Task objective: Look through the listing and report every line that has "distance" in it.

Material shown:
Calculated properties

An O atom (bonded to 1 Ga at 1.85 Å, 1 Zn at 1.96 Å and 1 In at 2.17 Å; 2.3 Å into the amorphous InGaZn4O7 from the interface) in a stack of amorphous HfO2/amorphous InGaZn4O7 heterostructure was studied in r2SCAN ΔSCF on HSE06 geometries (remark: atoms' shifts narrowly missed their lab check; one small model of the interface), where its ΔBE(O 1s) vs. the amorphous InGaZn4O7 interior mean equals 0.04 eV.
An O atom (bonded to 2 Si at 1.61 Å with an angle of 152°; 2.2 Å from the defect's centre; 2.2 Å into the amorphous SiO2 from the interface) at an O vacancy (charge 0; 0.2 Å into the amorphous SiO2 from the interface) in a stack of SiO2-on-silicon system with (110) substrate orientation was studied in PBEsol ΔSCF on HSE06 geometries (remark: atoms' shifts narrowly missed their lab check; one small model of the interface), where its oxygen 1s binding energy minus its average over the interior of the amorphous SiO2 lacking the defect equals -0.35 eV, its O 1s ΔBE (initial-state part, ref. mean BE inside a-SiO2 without the defect) equals 0.18 eV and its O 1s CLS, screening part (ref. mean line inside defect-free a-SiO2) equals -0.53 eV.
An O atom (neighbours Zn at 1.91 Å (which has 4 O), Ga at 1.97 Å (5 O), In at 2.10 Å (5 O); 3.74 Å from the defect) at an O vacancy holding one H (charge -1; as H on metal; the missing O was bonded to 2 In and 2 Ga; nearest metals Ga at 2.1 Å, In at 2.4 Å, Ga at 2.4 Å, In at 2.8 Å and In at 3.2 Å) in InGaZnO4 (amorphous, quench rate = 270 K/ps) was studied in HSE06 ΔSCF on r2SCAN geometries (remark: not checked against measurements; a learned potential made the glass; it may ionize in a larger cell; metals trap two of the electrons, and in HSE06 such forms are almost never as stable as charge +1; includes a lasting rearrangement of the glass; without the cell's charged background, about 0.2 eV higher per unit of positive charge), where its core-electron binding energy shift ΔCEBE of O 1s from the O mean in the defect-free film equals -0.60 eV.
An O atom (in HO2; bonded to O, and to 2 Hf of the surface) of reacted H2O2 (split into HO2 (on Hf) and H (on O)) on bare monoclinic HfO2(-111) (coverage 0.76 per nm²) was studied in PBEsol ΔSCF on r2SCAN+rVV10 geometries (remark: not checked against measurements; other products may be lower; less sure, as electrons probably drifted into a level that the hole pulls down), where its O 1s BE shift (ref. O bound to H and O in H2O2 gas) equals -3.52 eV.
An O atom (bonded to 2 Hf at 2.09 to 2.10 Å and 1 Zr at 2.21 Å; 2.5 Å from the defect's centre; 5.5 Å into the orthorhombic Hf0.5Zr0.5O2 from the interface) at an O vacancy (charge +2; 3.0 Å into the orthorhombic Hf0.5Zr0.5O2 from the interface) in a stack of o-phase Hf0.5Zr0.5O2(100) on an amorphous SiO2 layer was studied in HSE06 ΔSCF (remark: atoms' shifts narrowly missed their lab check; one small model of the interface; the alloy is an ordered stand-in), where its core-level O 1s binding-energy shift (relative to the mean line inside the orthorhombic Hf0.5Zr0.5O2 without the defect) equals 0.53 eV.
An O atom (bonded to H and C, and to Al of the surface) of intact adsorbed MeOH on adsorbate-free Al (111) facet (coverage 0.91 per nm²) was studied in RPBE ΔSCF on r2SCAN+rVV10 geometries (remark: not checked against measurements), where its core-level O 1s binding-energy shift (relative to O bonded to H and C in gaseous MeOH, after adding the adsorbate-free surface's work function) equals -1.08 eV.
Cl on O's site next to interstitial H in alpha-Al2O3 (R-3c) (charge +2, atom: O with 1 H at 0.99 Å and 3 Al at 1.86 to 2.10 Å, 1.0 Å from the defect) was studied in r2SCAN ΔSCF (remark: such values missed their lab check), where its change in oxygen 1s binding energy from its perfect-crystal value equals 2.27 eV, its initial-state term of ΔEB(O 1s) (defective minus perfect crystal) equals 2.01 eV and its screening contribution to the O 1s binding-energy shift with respect to the pristine crystal equals 0.26 eV.
Within HSE06 ΔSCF on r2SCAN+rVV10 geometries, an O atom (in C6H15O3Si; bonded to C and Si; accepting an H bond from O) of the adsorbed product of the step O-H* + Si(OEt)4 → O-Si(OEt)3* + EtOH on am-SiO2 with a surface OH concentration of 4.1 per nm² (coverage 0.69 per nm²) (remark: not checked against measurements; one small patch, and a learned potential made the glass; the surface is metastable, as it has a lower form; the product may have lower forms) is found to have an O 1s CLS (ref. O bonded to C and Si in Si(OEt)4 gas) of 0.60 eV.
An O atom (bonded to S, and to Ti of the surface) of intact adsorbed MeSO3H on clean (100) surface of TiN (coverage 0.86 per nm²) was studied in PBEsol ΔSCF on r2SCAN+rVV10 geometries (remark: not checked against measurements; at best metastable, as a reacted form is lower), where its core-level O 1s binding-energy shift (relative to O bonded to S in gaseous MeSO3H, after adding the adsorbate-free surface's work function) equals -1.57 eV.
An O atom (bonded to 1 O at 1.44 Å and 3 Hf at 2.29 to 2.32 Å; 1.4 Å from the defect's centre; 3.2 Å into the amorphous HfO2 from the interface) at an O dangling bond (backed by one Hf) (charge +1; 2.4 Å into the amorphous HfO2 from the interface) in a stack of non-crystalline HfO2 on top of a single MoS2 monolayer was studied in r2SCAN ΔSCF on HSE06+D3(BJ) geometries (remark: atoms' shifts narrowly missed their lab check; one small model of the interface; atoms move off their sites), where its O 1s core-level shift (CLS) referenced to the same atom in the defect-free cell equals 3.06 eV.
An O atom (neighbours Zn at 1.87 Å (which has 4 O), Zn at 1.94 Å (5 O), Zn at 2.03 Å (6 O), Ga at 2.04 Å (5 O)) in amorphous phase of In-Ga-Zn-O with 1:1:4 cation stoichiometry (defect-free, quenched sample 3) was studied in r2SCAN ΔSCF (remark: not checked against measurements; a learned potential made the glass), where its core-electron binding energy shift ΔCEBE of O 1s from the O mean in the defect-free film equals -0.37 eV.
Within PBEsol ΔSCF on r2SCAN+rVV10 geometries, an O atom (in ClMoO2; bonded to Mo; accepting an H bond from O; one of 2 alike) of the adsorbed product of the step O-H* + MoO2Cl2 → O-MoO2Cl* + HCl on GaN(0001) slab with a mixed top termination of 75% Ga–OH and 25% Ga–H2O (coverage 0.95 per nm²) (remark: not checked against measurements; the slab has an unscreened polarization field; the surface is metastable, as it has a lower form; the product may have lower forms) is found to have an O 1s XPS chemical shift referenced to the O atom bonded to Mo in the free MoO2Cl2 molecule of -3.42 eV.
Calculated properties

CaF2-type nickel disilicide (111) surface, thickness t = 9.3 Å
functional: r2SCAN
electron work function: 4.60 eV
expt.: NiSi2 (Fm-3m): work function 5.03 eV

D019 SnTi3 (0001) surface, thickness t = 4.7 Å
functional: PW91
computed band-gap energy: 0.00 eV

Bi3SbSeTe5 in Cm, sheet, 1 layer
functional: r2SCAN+D3(BJ)
remark: doubtful: it includes the strain energy of another functional's geometry
enthalpy of formation: -0.19 eV atom⁻¹

AlSb (aluminum antimonide), P replacing Sb, 1 out of 16
functional: PBE
substitutional energy: -0.57 eV

Rh in Fm-3m
functional: PBEsol
density of states N(E) averaged over approximately E_F ± 0.2 eV: 1.312 states/eV per atom
⟨v_F⟩: 6.108 10⁵ m/s

ordered Zr0.75Ti0.25O2 in #42, F replacing O (3-fold site), 1 out of 16
functional: PBE
remark: doubtful: it relaxed to a cell whose proportions differ from the given one's by over 8%
substitutional energy: 0.35 eV

ordered Ge0.25Si0.75 (11-20) surface in #160, H-capped slab of thickness 5.9 Å
functional: BLYP
remark: doubtful: it includes the strain energy of another functional's geometry
excess energy per unit surface area vs. the bulk and free H2 molecules: -0.030 J m-2

Ni2Fe3Mn in #123
functional: PET-OMat-S (machine-learned potential)
Hill shear modulus: 86.63 GPa
Young's modulus E in the Hill approximation: 215.9 GPa
elastic constant C11: 298.7 GPa
elastic constant C12: 3.74 GPa
elastic constant C13: 114.2 GPa
elastic constant C33: 217.5 GPa

NiSi in Pmmn, (100) surface, 10.4 Å film
functional: PBEsol
electron work function: 4.75 eV
expt.: NiSi (Pnma): work function 4.82 eV

AlPt (110) surface in #123, thickness t = 9.0 Å
functional: PBEsol
density of states N(E) averaged over approximately E_F ± 0.2 eV: 0.313 states/eV per atom

ordered WSe1.5Te0.5 in #164, I replacing Se (site 1 of 3), 1 out of 18
functional: HSE06
remark: doubtful
total spin moment m_s of the cell: 0.499 μ_B
max. atomic spin moment m_s: 0.092 μ_B

Ni3Co in #139, neutral vacancy on the Ni sublattice (site 2 of 2), 32 atoms/cell
functional: PBEsol
mean outward NN displacement Δr around the defect: -0.027 angstrom
maximum change in position of a host atom: 0.030 angstrom

CoAl3 (111) surface in #221, thickness t = 4.3 Å
functional: MEAM (force field)
surface energy γ: 1.10 J m-2

ordered AlSb0.5P0.5 in #115, neutral vacancy on the P sublattice, 32 atoms/cell
functional: PBE
mean outward NN displacement Δr around the defect: -0.252 angstrom
maximum change in position of a host atom: 0.507 angstrom

WZ aluminum arsenide, neutral Al on the As site, 36 atoms/cell
functional: r2SCAN
total spin moment m_s of the cell: 1.999 μ_B
max. atomic spin moment m_s: 0.177 μ_B

CsICl2 in R-3m, neutral Cl interstitial, 32-atom cell
functional: HSE06@PBE
remark: doubtful
computed maximum gap around the Fermi energy: 1.341 eV

YAl3F12 in Im-3m
functional: r2SCAN
average volume per atom: 13.8 Å³ per atom

rutile-type chromium dioxide
functional: PBEsol
lattice parameter a: 4.397 angstrom
length of lattice vector c: 2.890 angstrom
density ρ: 4.994 g/cc
average nearest-neighbour interatomic distance: 1.886 angstrom
shortest nearest-neighbor distance: 1.886 angstrom
expt.: a = 4.42, c = 2.916 Å (powder XRD), density 4.9 g/cm³

NiCu2 in C2/m, (100) surface, 15.2 Å film
functional: SevenNet-l3i5 (machine-learned potential)
surface energy γ: 2.00 J m-2

SnGeSi4 in #44, neutral vacancy on the Si sublattice (next to 2 Si and 2 Sn), relative to the pure elements, supercell of 30 atoms
functional: PBE
ΔE_f: 1.42 eV

RuWNb2N3 (100) surface in #44, thickness t = 8.4 Å
functional: PBEsol
electron work function: 3.73 eV

HfTiSi2 in Pmc21, (010) surface, 5.1 Å film
functional: PBEsol
density of states N(E) averaged over approximately E_F ± 0.2 eV: 1.064 states/eV per atom

InKTe2 in #140, Zn replacing In, 1 out of 8
functional: MACE-MPA-0 (machine-learned potential)
substitutional energy: 0.65 eV

1T-SnSSe, sheet, 1-layer
functional: PBE+D3(BJ)
cleavage energy E_cl: 0.34 J m-2

InSb2S4Cl in #12, sheet, number of layers: 2
functional: r2SCAN+D3(BJ)
ionization energy: 6.11 eV

GaAlAg2Te4 in #82
functional: PBEsol
electron band mass: 0.07 mₑ

ZnBa2TeO6 in #225
functional: PBEsol+U
average volume per atom: 13.2 Å³ per atom

InGaZnO4 (IGZO) in #160, neutral interstitial In, biaxially strained by +0.8% in the (0001) plane (ordered-cell indices), supercell of 28 atoms, chemical potentials of the pure elements
functional: MACE-MPA-0 (machine-learned potential)
ΔE_f: 4.80 eV

Hf3S4Se2 in P-3m1, neutral Cu interstitial, 36-atom cell, from the pure elements
functional: LDA
remark: doubtful: it includes the strain energy of another functional's geometry
ΔE_f: -0.02 eV

GeSi5 (100) surface in #119, H-capped slab of thickness 7.8 Å
functional: HSE06@PBE
computed band-gap energy: 1.90 eV

Cu2O in Pn-3m, (111) surface, 9.8 Å film
functional: PBEsol
conduction band minimum below the vacuum level: 4.28 eV
expt.: Cu2O (cuprite, Pn-3m): electron affinity 3.1 eV (300 K, approximate value)

NiPtGeSi in #31
functional: SevenNet-l3i5 (machine-learned potential)
average volume per atom: 14.6 Å³ per atom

Crystal & Space group & System & Functional & Remark & Result \\
\hline
α-quartz silicon dioxide & - & Ir-for-Si substitution (Ir_{Si}), charge 0, spin 3/2, about C1 symmetry, nucleus: Ir with 4 O at 1.84 to 1.86 Å, part of the defect and with the most spin & PBEsol on HSE06 geometries & transition-metal guests' couplings missed their lab check; much of the isotropic part may be the PAW potential's error; the PAW potential made test molecules' isotropic parts too large; the orbital term is left out, and may be large; the isotropic part lacks core polarization & isotropic ¹⁹³Ir hyperfine coupling a -55.3 MHz \\
amorphous phase of In-Ga-Zn-O with 3:1:2 cation stoichiometry & - & O atom (bonded to 1 In, 2 Ga and 1 Zn; 3.07 Å from the defect) at interstitial H (charge -1; as a hydroxyl; nearest metals Ga at 2.4 Å, In at 2.6 Å, Zn at 2.7 Å, In at 2.7 Å and In at 2.9 Å) & LAK on r2SCAN geometries & such values missed their lab check; a learned potential made the glass; metals trap two of the electrons, and in HSE06 such forms are almost never as stable as charge +1; includes a lasting rearrangement of the glass & ¹⁷O QCC (C_Q) 2.20 MHz \\
2H-aluminium nitride & - & Mg-for-Al substitution (Mg_{Al}), charge 0, spin 1/2, about C3v symmetry, nucleus: N with 3 Al at 1.91 Å and 1 Mg at 2.25 Å, with the most spin & hybrid DFT (HSE06) & - & atomic p spin population ρ_p (PAW sphere) 0.435 electrons \\
gaseous CoCp(CO)(NH3)⁺ & - & doublet, cation of: ammine(carbonyl)(cyclopentadienyl)cobalt & ωB97X-D3(BJ) & - & min. Co-C distance (centre to ligand) 1.843 Å; longest center-to-ligand Co–C distance 2.135 Å; Co–N separation 1.995 Å; C–Co–Cp(centroid) 125 deg; θ_C-Co-N 100 deg; Cp(centroid)–Co–N 133 deg \\
amorphous phase of In-Ga-Zn-O with 4:1:1 cation stoichiometry & - & O atom (bonded to 4 In; 3.23 Å from the defect) at interstitial H (charge -1; as a hydroxyl; nearest metals In at 2.4 Å, Zn at 2.5 Å, In at 2.5 Å, In at 2.8 Å and In at 2.9 Å) & HSE06 on r2SCAN geometries & such values missed their lab check; a learned potential made the glass; metals trap two of the electrons, and in HSE06 such forms are almost never as stable as charge +1; includes a lasting rearrangement of the glass & ¹⁷O QCC (C_Q) 1.19 MHz \\
β-Si3N4 & P63/m & P on Si's site next to P on Si's site, charge +1, spin 1/2, about C1 symmetry, nucleus: Si with 4 N at 1.72 to 1.73 Å, 2.89 Å from the atom with the most spin & hybrid DFT (HSE06) & this charge is never the stable one; the isotropic part lacks core polarization & ²⁹Si HFC A_xx (principal value of smallest magnitude) -68.5 MHz; intermediate-magnitude principal value of the ²⁹Si hyperfine tensor -69.1 MHz; ²⁹Si A-tensor eigenvalue of greatest magnitude -83.7 MHz \\
germanium & Fd-3m & ordered alloy with Si on 1 of 8 Ge sites, neutral Ge7Si cell of symmetry P-43m, in tension along [111], other stresses relaxed & DFT (r2SCAN) & - & volume change at 15% tensile strain 12.3 %; volume change at 17.5% tensile strain 14.5 %; volume change at 20% tensile strain 16.5 %; volume change at 22.5% tensile strain 19.1 % \\
In2O3 (amorphous) & - & O atom (bonded to 4 In; 2.76 Å from the defect) at an O vacancy (charge 0; the missing O was bonded to 4 In; nearest metals In at 1.6 Å, In at 1.8 Å, In at 2.4 Å, In at 2.5 Å and In at 3.7 Å) & DFT (r2SCAN) & such values missed their lab check; a learned potential made the glass & ¹⁷O QCC (C_Q) 1.68 MHz; EFG asymmetry parameter η 0.27 \\
the gas-phase ion-pair formation e⁻ + CoH(chd) → Co(chd)⁺ + H⁻ + e⁻ & - & chd: 1,3-cyclohexadiene & PBE0-D3(BJ)//ωB97X-D3(BJ) & not checked against measurements & thermodynamic threshold energy at 0 K 8.24 eV \\
substitutional La on the Zr site with a paired O vacancy at the 180° domain boundary on the (010) plane in polar Pca2₁ ZrO2 & - & with the tetragonal pattern reversed and the polar layers in register, which is locally Pbca, charge +1, defect at (0, 0, 0) and (-0.25, -0.25, 0.25) of the non-polar parent's cell, 3-fold O site, one defect per 54 Å² of wall, wall moving with oxygen crossing the cation plane & PBEsol on r2SCAN+rVV10 geometries & not checked against measurements & domain-wall motion barrier without the defect, for the same wall area 0.650 eV \\
Al2O3(0001) (α phase, clean surface) & - & ordered monolayer of the amine C10H6F17N (R-NH2 → RNH2*, R = 1H,1H,2H,2H-perfluorodecyl), 2.04 molecules per nm², 2 per cell & r2SCAN+rVV10 on rev-vdW-DF2 geometries & this kind of calculation missed its lab check; such changes were mostly too negative & vacuum level shift ΔE_vac on coating, excluding band bending -0.83 eV \\
gas-phase reaction In(OiPr)3 + H2O → In(OH)(OiPr)2 + iPrOH & - & - & r2SCAN-D4//PBE0-D3(BJ) & not checked against measurements; the saddle lies below the separated products; the reactants first form a complex; the barrier from the reactants' complex may be much higher & H_TS − ΣH(separated reactants) at 298 K, one step -60.0 kJ/mol \\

Finished exercise:
average nearest-neighbour interatomic distance: 1.886 angstrom
shortest nearest-neighbor distance: 1.886 angstrom
gaseous CoCp(CO)(NH3)⁺ & - & doublet, cation of: ammine(carbonyl)(cyclopentadienyl)cobalt & ωB97X-D3(BJ) & - & min. Co-C distance (centre to ligand) 1.843 Å; longest center-to-ligand Co–C distance 2.135 Å; Co–N separation 1.995 Å; C–Co–Cp(centroid) 125 deg; θ_C-Co-N 100 deg; Cp(centroid)–Co–N 133 deg \\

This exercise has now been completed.